Publishing, I’ve learned, is often at the whims of this kind of luck. However, opportunity is not equally distributed. That’s why pitch contests that uplift and amplify the voices and stories from the margins are so important.
That’s why I mentor writers, especially those from marginalized backgrounds, so they too can be prepared to meet their moment. As a writer for kids of all ages, I know young people need to be able to see it to dream it. Stories representing the richness and depth of the diversity in our world are needed now more than ever.
Growing up in the 1990s, I had access to more fiction about the Latin American diaspora than previous generations but it was not the bulk of what I read nor was it part of my high school’s curriculum.
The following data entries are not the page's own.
Computed values

When a freestanding ZrO2 membrane with (111) faces and 5 cation layers, derived from the centrosymmetric Pbcn polymorph (indexed on a 5.0 × 5.6 × 5.2 Å cell, with 2 H2O taken up on each face per 48 Å² cell) is calculated with r2SCAN+rVV10 (remark: not checked against measurements; the Pbcn crystal isn't quite a minimum; it may have no barrier to the lower form; only metastable), the effective coordination number in cation layer 1 (counted from the surface, mean of both faces) is 5.5, the effective coordination number in cation layer 2 (counted from the surface, mean of both faces) is 5.8 and the effective coordination number in cation layer 3 (counted from the surface, mean of both faces) is 5.8.
We ran r2SCAN+rVV10 on a substrate-free HfO2 film 10 cation layers thick, cut parallel to the (112) plane of the tetragonal P42/nmc crystal (indexed on a 3.6 × 3.6 × 5.2 Å cell, bare) (remark: not checked against measurements; the film left that phase as it relaxed, and what it became depends on the search) and found that its effective coordination number in cation layer 1 (counted from the surface, mean of both faces) is 5.3, its effective coordination number in cation layer 2 (counted from the surface, mean of both faces) is 6.7, its effective coordination number in cation layer 3 (counted from the surface, mean of both faces) is 6.9, its effective coordination number in cation layer 4 (counted from the surface, mean of both faces) is 6.8 and its effective coordination number in cation layer 5 (counted from the surface, mean of both faces) is 6.8.
We ran r2SCAN+rVV10 on an unsupported (100) nanosheet comprising 3 cationic layers of orthorhombic Pca21-Hf0.5Zr0.5O2 (polar axis c, Hf and Zr in alternate planes, bare, faces named by its polarization as cut) (remark: not checked against measurements; the film left that phase as it relaxed, and what it became depends on the search) and found that its effective coordination number in cation layer 1 (counted from the polarization's positive face) is 4.7, its effective coordination number in cation layer 2 (counted from the polarization's positive face) is 5.5 and its effective coordination number in cation layer 3 (counted from the polarization's positive face) is 4.7.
First-principles data

[r²SCAN] Mg3Cu4Ge4 in Immm: 400–700 nm absorption cross section per volume of a sphere in water in the small-particle limit = 14 μm²/μm³, 700–1350 nm absorption cross section per volume of a sphere in water in the small-particle limit = 5.7 μm²/μm³
[HSE06] triclinic C10H20N4O4S in P-1: theoretical minimum vertical gap between the valence and conduction bands = 4.54 eV, theoretical fundamental gap including spin–orbit effects = 4.53 eV
[r²SCAN] tetragonal Pd3La2GeSi4 in P-4m2: reflectance (λ = 450 nm) = 50 %, reflectance (λ = 550 nm) = 51 %, reflectance (λ = 633 nm) = 54 %, reflectance (λ = 650 nm) = 54 %
[r²SCAN] LaYAuSi3 in Fmmm: mean atomic volume = 21.2 Å3/atom
[r²SCAN] tetragonal Pd5MgTe in P4/mmm: reflectance (λ = 450 nm) = 58 %, reflectance (λ = 550 nm) = 62 %, reflectance (λ = 633 nm) = 66 %, reflectance (λ = 650 nm) = 68 %
[r²SCAN] EuMn2As2 in P-3m1: occupied As 4s band centre relative to E_F = -11.46 eV, electron occupation of the 4p subshell per arsenic atom = 4.2, occupied As 4p band centre relative to E_F = -3.36 eV
[r2SCAN+U+rVV10] quadruple perovskite MnBi2Cs4Cl12: magnetization M = 0.00 Bohr magnetons per atom
[r²SCAN] tetragonal MgLaCa14 in P4/mmm: density of states at the Fermi energy = 0.88 per eV per atom
[r2SCAN shifted to the HSE06 gap] tetragonal Gd4Si2O7S3 in I41/amd: threshold energy for direct absorption of 1 per micrometer = 3.59 eV, theoretical absorption onset relative to the band gap = 0.21 eV, threshold energy for direct absorption of 10 per micrometer = 4.49 eV, linear absorption coefficient (direct transitions, 589 nm) = 0.00 per μm, η_max of an ideal 0.5 μm thick solar cell (direct transitions only) = 0.9 %
[r²SCAN] cubic IrMnCrGe in F-43m, recoil-free γ-ray resonance absorption by iridium-193: δ(Ir) relative to metallic Ir = -0.35 mm/s, Ir quadrupole splitting = 0.00 mm/s
[r²SCAN] cubic Mg2AcCa in Fm-3m: unscreened intraband plasma energy = 3.79 eV, energy of the lowest plasmon mode = 6.56 eV, quasi-static Q_LSPR (−ε_1/ε_2) at 633 nm = 0.30, solar absorptivity of the opaque material = 40 %, daylight transmittance of a 10 nm film = 29 %, average imaginary part of the interband relative permittivity (800–2500 nm) = 27
[r²SCAN] monoclinic BiIn6Mg in C2/m: mean atomic volume = 28.7 Å3/atom
[HSE06] orthorhombic Bi3RbO4Br2 in Amm2: theoretical minimum vertical gap between the valence and conduction bands = 3.63 eV, theoretical fundamental gap including spin–orbit effects = 2.86 eV, theoretical lowest direct bandgap including spin-orbit interaction = 3.26 eV
[r²SCAN] trigonal Cd2Rb2Si2O7 in P-31m: E(VB) − E(VB−1) = 0.26 eV
[r²SCAN] Li2Mg3Au2Cd in P-4m2: mean Bader effective charge Q_B of Li = 0.84 e, mean Bader effective charge Q_B of Mg = 1.48 e, mean Bader effective charge Q_B of Au = -2.90 e, mean Bader effective charge Q_B of Cd = -0.34 e
[r²SCAN] Ti2Ta8Ru in C2/m: density of states at the Fermi energy = 1.16 per eV per atom
[r²SCAN] PdSi3P2 in P1: mean atomic volume = 17.2 Å3/atom
[r²SCAN] tetragonal Mn2NbZr in P4/mmm: logarithmic derivative of the magnetic moment with respect to volume = 1.19, bulk modulus (K) = 91.0 GPa
[HSE06] Cs2WI6 in Fm-3m: theoretical minimum vertical gap between the valence and conduction bands = 1.16 eV
[r²SCAN] orthorhombic Rh5Mg6 in Immm: distance between the nearest magnesium and rhodium atoms = 2.65 angstrom
[r²SCAN] ZnTiNb2O8 in P2: abs(C_Q) for Ti = 21.4 MHz, max. NQR freq. (Ti) = 4.41 MHz
[r²SCAN] rhombohedral Sn2Nb3Ta3 in R32: density of states at the Fermi energy including spin-orbit interaction = 1.42 per eV per atom
[r2SCAN+U+rVV10] triclinic NiClF3 in P1: magnetization M = 0.00 Bohr magnetons per atom
[r²SCAN] orthorhombic IrZr2CaO8 in Cmmm: largest sphere-integrated spin magnetisation = 1.04 μB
LaYNi8B2 [P6/mmm] by GGA-PBE => a 5.015 Å, lattice constant c 7.001 Å
SrCdO2 [P4/mmm] by GGA-PBEsol (remark: doubtful) => near-Fermi-level density of states (DOS, window half-width ≈ 0.2 eV) 0.013 states/eV per atom
CdMgBr₂I₂ [Pmm2], +3.6% shear, axes [010] and [001] by PET-OMat-S+D3(BJ) (machine-learned potential) => elastic strain energy 1.036 meV atom⁻¹, shear component of the stress tensor 0.252 GPa
Cd₆S₅Se [P3m1] by GGA-PBEsol => volume 25.4 Å^3/atom
C15 ScAl₂ by GGA-PBE => near-Fermi-level density of states (DOS, window half-width ≈ 0.2 eV) 0.612 states/eV per atom
Cd6B2C3O3 [Pmm2] by LDA => volume 14.0 Å^3/atom
intermetallic Mn₃Fe₃Sn₂ [P6̄m2], (0001) biaxial strain, ε = -3% by AM05 => net spin moment 1.50 Bohr magnetons per atom
YScO3 [R-3c], on the lattice of BiScO3 by WC => calculated direct band gap 3.535 eV
rutile hafnium oxide [P4₂/mnm], (001) biaxial strain, ε = +3% by PET-OMat-S (machine-learned potential) => volume 13.3 Å^3/atom; vs observed: unstrained HfO2 (P21/c): volume = 11.53 Å³/atom (diffraction)
wurtzite aluminum arsenide [P6₃mc], ε_[112̄0] = -2.4%, uniaxial by HSE06@PBE => calculated direct band gap 2.483 eV; vs observed: unstrained AlAs (zincblende, F-43m): smallest direct gap = 3.02 eV (300 K, earlier measurement quoted from literature)
NbW2MoSi8 [Cmmm], +1.5% biaxial strain in the (100) plane by r²SCAN (remark: doubtful: the average over energy may be far from the value at the Fermi level itself, and can even change the other way) => near-Fermi-level density of states (DOS, window half-width ≈ 0.4 eV) 0.228 states/eV per atom
niobium platinum telluride (NbPtTe₄) [P2/m] by PBE+D3(BJ) => a 5.761 Å, b lattice parameter 3.819 Å, lattice constant c 7.009 Å, density ρ 8.600 g cm⁻³, mean nearest-neighbor separation 2.733 Å, lattice parameter β (conventional cell) 91.39 deg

TiMoSi2 (space group #31) was studied in r2SCAN+rVV10 (remark: doubtful: it includes the strain energy of another functional's geometry), where its formation energy equals -0.5 eV per atom. Within rVV10, HfTiS2Se2 (space group P2/m) is found to have a formation energy of -1.4 eV per atom. Within PBEsol, In3Ga2P4As (space group R3m) is found to have a formation energy of -0.2 eV per atom. Within PET-MAD-S 1.6 (machine-learned potential), Sc4InN5 (space group R-3m) is found to have a formation energy of -1.8 eV per atom. LiBiBa6N2 (space group P-6m2) was studied in SevenNet-0 (machine-learned potential), where its formation energy equals -0.6 eV per atom. PtCuTeS (space group #119) was studied in PBEsol, where its formation energy equals 0.0 eV per atom. Within MACE-MPA-0+D3(BJ) (machine-learned potential), AlIn5N6 (space group #157) is found to have a formation energy of -0.3 eV per atom. NaTaN2 (space group R-3m) was studied in revTPSS (remark: doubtful: it includes the strain energy of another functional's geometry), where its formation energy equals -0.9 eV per atom. Within PBE, VCoSi (space group #62) is found to have a formation energy of -0.6 eV per atom. Within MACE-MPA-0 (machine-learned potential), InGaAlAsSb2 (space group #21) is found to have a formation energy of 0.0 eV per atom. Within PBEsol, Mg4Te3S (space group #221) is found to have a formation energy of -0.9 eV per atom. As measured, PdSi (Pnma) has a formation enthalpy of -57.7 kJ/mol (298 K). PdSi (space group #198) was studied in r²SCAN (remark: doubtful: it includes the strain energy of another functional's geometry), where its formation energy equals -0.3 eV per atom.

The books I read on my own at the end of high school and assigned to me college including In The Time of the Butterflies and How the García Girls Lost Their Accents by Julia Alvarez, The House on Mango Street by Sandra Cisneros, When I Was Puerto Rican by Esmeralda Santiago, Drown by Junot Díaz, Dreaming in Cuban by Cristina García, Heading South, Looking North: A Bilingual Journey by Ariel Dorfman, Like Water for Chocolate by Laura Esquivel, Esperanza Rising by Pam Puñoz Ryan, and Down These Mean Streets by Piri Thomas were my lifeblood.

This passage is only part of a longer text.